Regulatory officials can earn a very presentable living, but corporate lawyers can earn millions of dollars per year. Knowing this is so, it can be expected that an official who expects to work on both sides of the system in the course of a career will temper the work accordingly.
At the Securities and Exchange Commission, top enforcement official Robert Khuzami left his position Friday, presumably to end up in a lucrative Wall Street job, The New York Times reported Monday.
Similarly, President Barack Obama's choice to head the SEC is Mary Jo White, who has worked as a federal prosecutor and as an attorney defending Wall Street executives, the Times said.
SEC spokesman John Nester said the agency follows "government-wide regulations and laws that deter conflicts and ensure impartiality."

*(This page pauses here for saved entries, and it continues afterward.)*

With rSCAN, we obtain for CsMgBr3 (P63/mmc) a computed lowest direct band-gap energy E_dir of 4.805 eV.
Calculations on WOF3 (Cmcm) (+0.8% (100) biaxial strain) with r2SCAN+rVV10 yield a volume of 12.5 A^3/atom.
With r2SCAN, we obtain for Sr2ZnTe2F2 (P-4m2) (+3.6% biaxial strain in the (100) plane) an εs of 13.8.
With r2SCAN+D3(BJ), we obtain for CaZn4SeTe4 (Imm2) a hole conductivity effective mass (directional harmonic mean) of 0.658 m_0.
Calculations on Rb4Li2BiSb (Amm2) (under uniaxial strain of -1.5% in the [001] direction) with r2SCAN (remark: without LO-TO splitting) yield a maximum zone-center phonon frequency (no LO-TO splitting) of 434 1/cm.
Calculations on BiSb3SeTe5 (Pm) with r2SCAN+D3(BJ) yield a volume of 32.4 A^3/atom.
With PBEsol, we obtain for Lu3Bi2SbO6 (C2/m) a ΔHf of -2.40 eV atom⁻¹.
Calculations on LaPdSi (P-6m2) with HISS+SOC yield an electronic density of states near the Fermi level (within about 0.2 eV) of 0.519 states/eV per atom, an average band velocity magnitude at EF of 5.413 10⁵ m/s, a Voigt–Reuss–Hill shear modulus of 26.41 GPa, an E_Hill of 72.70 GPa, a second-order elastic constant C11 of 152.0 GPa and a second-order elastic constant C12 of 98.70 GPa.
With r2SCAN, we obtain for IrCo3Al4 (P4/mmm) a volume of 11.8 A^3/atom.
Calculations on Cu2InGaO4 (P2/m) with mBJ (remark: doubtful) yield a hole conductivity effective mass (directional harmonic mean) of 1.397 m_0.
Calculations on PdIn2 (I4/mcm) with vdW-DF-cx (remark: doubtful) yield an electronic density of states near the Fermi level (within about 0.2 eV) of 0.377 states/eV per atom.
Calculations on HfNbCGa (P63mc) (lattice parameters set to HfNbCSn values) with r2SCAN yield a computed energy gap of 0.00 eV.
With AM05, we obtain for In3Ga4SbAs6 (Cm) (remark: doubtful: it includes the strain energy of another functional's geometry) a ΔHf of -0.23 eV atom⁻¹.
Calculations on Y4Al3GaO12 (P-1) with B3LYP yield a computed lowest direct band-gap energy E_dir of 7.456 eV.
Calculations on SnCd3Te4 (I-42m) with r2SCAN yield a hole conductivity effective mass (directional harmonic mean) of 0.627 m_0.
With r2SCAN, we obtain for Cu2ZnO4 (I41/amd) a unit cell dimension a of 5.404 Å, a density of 5.571 g/cc and an avg. NN distance rNN of 1.846 Å.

1. BaPd2Zn5 (Immm): GGA-PBEsol formation energy from the elements -0.33 eV/atom
2. O2Zr (C2/m): rigid-ion Morse (force field) ΔE relative to P3121 -650.2 meV/atom
3. Co2NiSi5Ti (P3m1): GGA-PBEsol R at 589 nm 48.47 %, index of refraction n for 589 nm light 4.226, extinction coefficient at 589 nm 2.343, index of refraction n for 193 nm light 1.665, extinction coefficient at 193 nm 2.748
4. AlAsNSb (P3m1): HSE (remark: doubtful: it includes the strain energy of another functional's geometry) formation energy from the elements 0.45 eV/atom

Simulation summary

| Formula | Space group | System | Method | Remark | Result |
|---|---|---|---|---|---|
| MnAuIn4 | I422 | - | PBEsol | - | net moment 0.56 μB per atom |
| AuSi3Sr (100) surface | I4mm | d_slab = 6.7 Å | r2SCAN | doubtful: it includes the strain energy of another functional's geometry | surface energy 0.82 J/m² |
| PtSSe3Sn | P3m1 | As_S defect, 1 out of 4 | rSCAN | doubtful: it includes the strain energy of another functional's geometry | substitution energy 1.30 eV |
| NbSi6TaW | P2 | Ge_Si defect (next to 1 Nb, 9 Si, 1 Ta and 3 W), 1 out of 24 | PBEsol | - | density of states within about 0.4 eV of the Fermi level 0.299 states/eV per atom |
r²SCAN predicts that Ca2IrSi3 (Fmmm) has a N(EF) including spin-orbit coupling of 0.46 per eV per atom and a SOC-corrected cohesive energy of 4.75 eV atom⁻¹.
r²SCAN predicts that FeNi2Pt6 (P4_2/mnm) has a N(EF) including spin-orbit coupling of 0.63 per eV per atom and a SOC-corrected cohesive energy of 5.15 eV atom⁻¹.
r²SCAN gives Nb6AuIn (Pm-3) a N(EF) including spin-orbit coupling of 1.48 per eV per atom.
r²SCAN predicts that Hf3Zn3C (Fd-3m) has a N(EF) including spin-orbit coupling of 0.59 per eV per atom and a SOC-corrected cohesive energy of 4.84 eV atom⁻¹.
r²SCAN gives WMn3B4 (Pm) a N(EF) including spin-orbit coupling of 0.24 per eV per atom and a SOC-corrected cohesive energy of 5.69 eV atom⁻¹.
r²SCAN predicts that VRhPt2 (Amm2) has a N(EF) including spin-orbit coupling of 0.81 per eV per atom and a SOC-corrected cohesive energy of 5.52 eV atom⁻¹.
r²SCAN predicts that Sc4MgIr2Cu (R-3m) has a N(EF) including spin-orbit coupling of 0.64 per eV per atom and a SOC-corrected cohesive energy of 4.97 eV atom⁻¹.
r²SCAN gives ordered Hf0.25Ti0.75N (Pm-3m) a N(EF) including spin-orbit coupling of 0.41 per eV per atom and a SOC-corrected cohesive energy of 6.79 eV atom⁻¹.
r²SCAN predicts that AuIn5 (C2/m) has a N(EF) including spin-orbit coupling of 0.43 per eV per atom.
r²SCAN gives LaMg4Pt2 (P4_2/mnm) a N(EF) including spin-orbit coupling of 0.49 per eV per atom and a SOC-corrected cohesive energy of 3.73 eV atom⁻¹.
r²SCAN predicts that La2Pt4SnSi3 (P-4m2) has a N(EF) including spin-orbit coupling of 0.53 per eV per atom.
r²SCAN predicts that AgAu2Sn3 (Pnma) has a N(EF) including spin-orbit coupling of 0.34 per eV per atom.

Formula & Space group & Case & Method & Remark & Result \\
\hline
monoclinic GaAl$_{4}$As$_{4}$Sb & Cm, no. 8 & - & CAM-B3LYP & - & calculated energy band gap 3.6 eV \\
orthorhombic Ga$_{2}$GeO$_{5}$ (001) & Cmcm, no. 63 & slab thickness = 14.4 Å & HSE06 & - & specific surface energy 1.2 J/m2 \\
trigonal ScInAl$_{2}$N$_{4}$ & P3m1, no. 156 & neutral Al vacancy (site 1 of 4), 48-atom supercell & r2SCAN & doubtful: the result may have an error that comes from the set-up or the analysis & average outward displacement of the defect's nearest neighbors 1.293 Å \\
tetragonal ScMnCo$_{2}$C & P4/mmm, no. 123 & - & HSE06 & - & net magnetic moment μ 1.2 μB per atom \\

"We decide issues on their merits according to the rules and regulations governing the securities industry regardless of whether the requesters have an SEC background or not," he said.
In fact, a previous study came to the opposite conclusion of the study released Monday by the Project on Government Oversight.
A study conducted last year by accounting experts said that prosecutors worked extra hard fighting corporate malfeasance to prove to corporations that when they went to work for them in later years, they were tough adversaries.